By induction hypothesis, it follows that, for each `$i =1, 2$`

, either `$C_i \in D(E)$`

or `$\neg P\vee C_i\in D(E)$`

. By definition of resolution, if both `$C_1$`

and `$C_2$`

are in `$D(E)$`

then `$C\in D(E)$`

, and in all other cases `$\neg P\vee C\in D(E)$`

.

As `$\bot \in D(\rho(E, P))$`

, it follows that either `$\bot\in D(E)$`

or `$\neg P = \neg P\vee \bot \in D(E)$`

.
If `$\bot\in D(E)$`

, we have proved unsatifiability. Otherwise we apply the same algorithm to the restricted problem `$SAT(V \setminus \{P\}, \rho(E, \neg P))$`

obtained by assigning the value false to `$P$`

. In this case we deduce either `$\bot\in D(E)$`

or that `$P\in D(E)$`

. Thus, we either have a proof of unsatisfiability or both `$P\in D(E)$`

and `$\neg P\in D(E)$`

hold. But resolution using `$P$`

and `$\neg P$`

gives `$\bot$`

, showing that `$\bot\in D(E)$`

.

The above has been sketched as an existence result, but indeed all steps are effective, algorithmically giving a proof in the case of problems that are not satisfiable.
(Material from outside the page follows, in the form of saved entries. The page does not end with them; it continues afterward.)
Sn3Si11C2 (P3m1)

The starting structure is that of Si (P6_3/mmc), with 1/8 of the Si replaced by C and 3/16 of the Si replaced by Sn in one ordered arrangement.

Our DFT code relaxed the cell in r2SCAN, with our DFT code's soft PAW datasets, plane waves to 500 eV, Gaussian smearing of 0.1 eV. A copy was also relaxed with PBEsol (our DFT code).

Computing times, on virtual CPUs of a shared AMD EPYC server
Method | k-points | One run
r2SCAN (our DFT code) | 10×10×2 | 76 s on 1 CPU
r2SCAN (VASP) | 10×10×2 | not given
PBEsol (our DFT code) | 10×10×2 | 44 s on 1 CPU
revTPSS (VASP) | 10×10×2 | not given
HSE06 (our DFT code) | 10×10×2 | 65 s on 8 CPUs
HISS (our DFT code) | 10×10×2 | 59 s on 8 CPUs
One run is the wall time to compute the 16-atom cell from scratch, at fixed geometry with those k-points, plus any analysis of its bands, orbitals and charges, which differs between methods.

The formation energy's elemental references include diamond-cubic C. The hardness isn't simulated, but is estimated as 0.151 times the shear modulus, by Teter's empirical rule. In tests on known covalent crystals, that was typically within 20% of the measured hardness, and at times 50% off. It leaves out the hardening of real samples by alloying, dopants and other defects. The density of states is a broadened average over interpolated bands, and can be 20% or more from the value at the Fermi level itself.

data_Sn3Si11C2
_symmetry_space_group_name_H-M 'P3m1'
_symmetry_Int_Tables_number 156
_cell_length_a 3.806
_cell_length_b 3.806
_cell_length_c 25.446
_cell_angle_alpha 90
_cell_angle_beta 90
_cell_angle_gamma 120
loop_
_atom_site_label
_atom_site_fract_x
_atom_site_fract_y
_atom_site_fract_z
C1 0.6667 0.3333 0.6443
C2 0 0 0.7588
Si1 0 0 0.0136
Si2 0.6667 0.3333 0.1369
Si3 0 0 0.1054
Si4 0.6667 0.3333 0.2287
Si5 0.6667 0.3333 0.4067
Si6 0 0 0.3754
Si7 0.6667 0.3333 0.5
Si8 0 0 0.5314
Si9 0 0 0.6246
Si10 0.6667 0.3333 0.8671
Si11 0 0 0.8338
Sn1 0 0 0.2738
Sn2 0.6667 0.3333 0.7311
Sn3 0.6667 0.3333 0.9683

Formation energy (eV/atom): r2SCAN gives 0.359, PBEsol gives 0.351
Bulk modulus (GPa): PBEsol gives 88
Vickers hardness estimate (GPa): PBEsol gives 6.7
Density of states within 0.4 eV of E_F (states/eV per atom): r2SCAN gives 0.10, PBEsol gives 0.15

At 0 K, PBEsol finds no imaginary vibration at the zone centre. In r2SCAN it is unstable against its elements.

Note that by checking if the contradiction requires the assumption of the truth value of `$P$`

while lifting, we have also avoided full back-tracking in some cases.
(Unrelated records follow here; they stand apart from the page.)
Computed properties of Ir4Pd2InGa5 (I4/mmm)

Ir4Pd2InGa5 was derived from Ir2PdGa3 (P4/mmm) by replacing 16.7% of the Ga by In in an ordered pattern.

r2SCAN: meta-GGA DFT (our DFT code), gave the structure
HSE06: hybrid DFT (our DFT code), relaxed for itself
PBEsol: plane-wave DFT (our DFT code), relaxed for itself
PET-OMAD-S: machine-learned potential, relaxed for itself

Computing times, on virtual CPUs of a shared AMD EPYC server
Method | k-points | One run
r2SCAN (our DFT code) | 7×7×7 | 84 s on 1 CPU
PBEsol (our DFT code) | 7×7×7 | 56 s on 1 CPU
SCAN (VASP) | 7×7×7 | not given
HSE06 (our DFT code) | 7×7×7 | 2.2 min on 12 CPUs
PET-OMAD-S | n/a | under 1 s on 1 CPU
One run is the wall time to compute the 12-atom cell from scratch, at fixed geometry with those k-points, plus any analysis of its bands, orbitals and charges, which differs between methods.

HSE06 tends to make a metal's bands too wide and its moments too large, so a GGA is often nearer to measurement. The density of states is a broadened average over interpolated bands, and can be 20% or more from the value at the Fermi level itself.

data_Ir4Pd2InGa5
_symmetry_space_group_name_H-M 'I4/mmm'
_symmetry_Int_Tables_number 139
_cell_length_a 4.161
_cell_length_b 4.161
_cell_length_c 20.281
_cell_angle_alpha 90
_cell_angle_beta 90
_cell_angle_gamma 90
loop_
_atom_site_label
_atom_site_fract_x
_atom_site_fract_y
_atom_site_fract_z
In1 0 0 0.5
Ga1 0 0 0
Ga2 0 0 0.334
Ga3 0 0 0.1657
Pd1 0 0.5 0.25
Ir1 0 0.5 0.0902

Property | r2SCAN | HSE06 | PBEsol | PET-OMAD-S
Formation energy (eV/atom) | −0.422 | −0.570 | −0.400 | −0.402
Volume per atom (Å³) | 14.63 | 14.60 | 14.48 | 14.50
Bulk modulus (GPa) | n/a | n/a | 201 | 181
Density of states within 0.4 eV of E_F (states/eV per atom) | 0.26 | 0.20 | 0.29 | n/a
Shear modulus (GPa) | n/a | n/a | 59 | 52
Debye temperature from elasticity (K) | n/a | n/a | 284 | 268

It has no band gap in r2SCAN. It has none in HSE06 either.

At 0 K, r2SCAN finds no imaginary vibration at the zone centre. Its r2SCAN energy of mixing from Ir2PdGa3 and Ir2PdIn3 in the P4/mmm structure is +30 meV/atom.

## Looking ahead: formal programs and proofs

Using languages implementing *Dependent Type Theory* such as `Lean 4`

or `Idris`

, one can hope for more — a program that outputs one of the following:

- a solution together with a proof that this is a solution, or
- a proof that there is no solution — not just a resolution tree but a proof in the given foundations.

Furthermore, the compiler should be able to verify that the program terminates for any valid input, and has correct output of one of the above forms. It appears that there is no obstruction in principle to doing this, but some work is needed.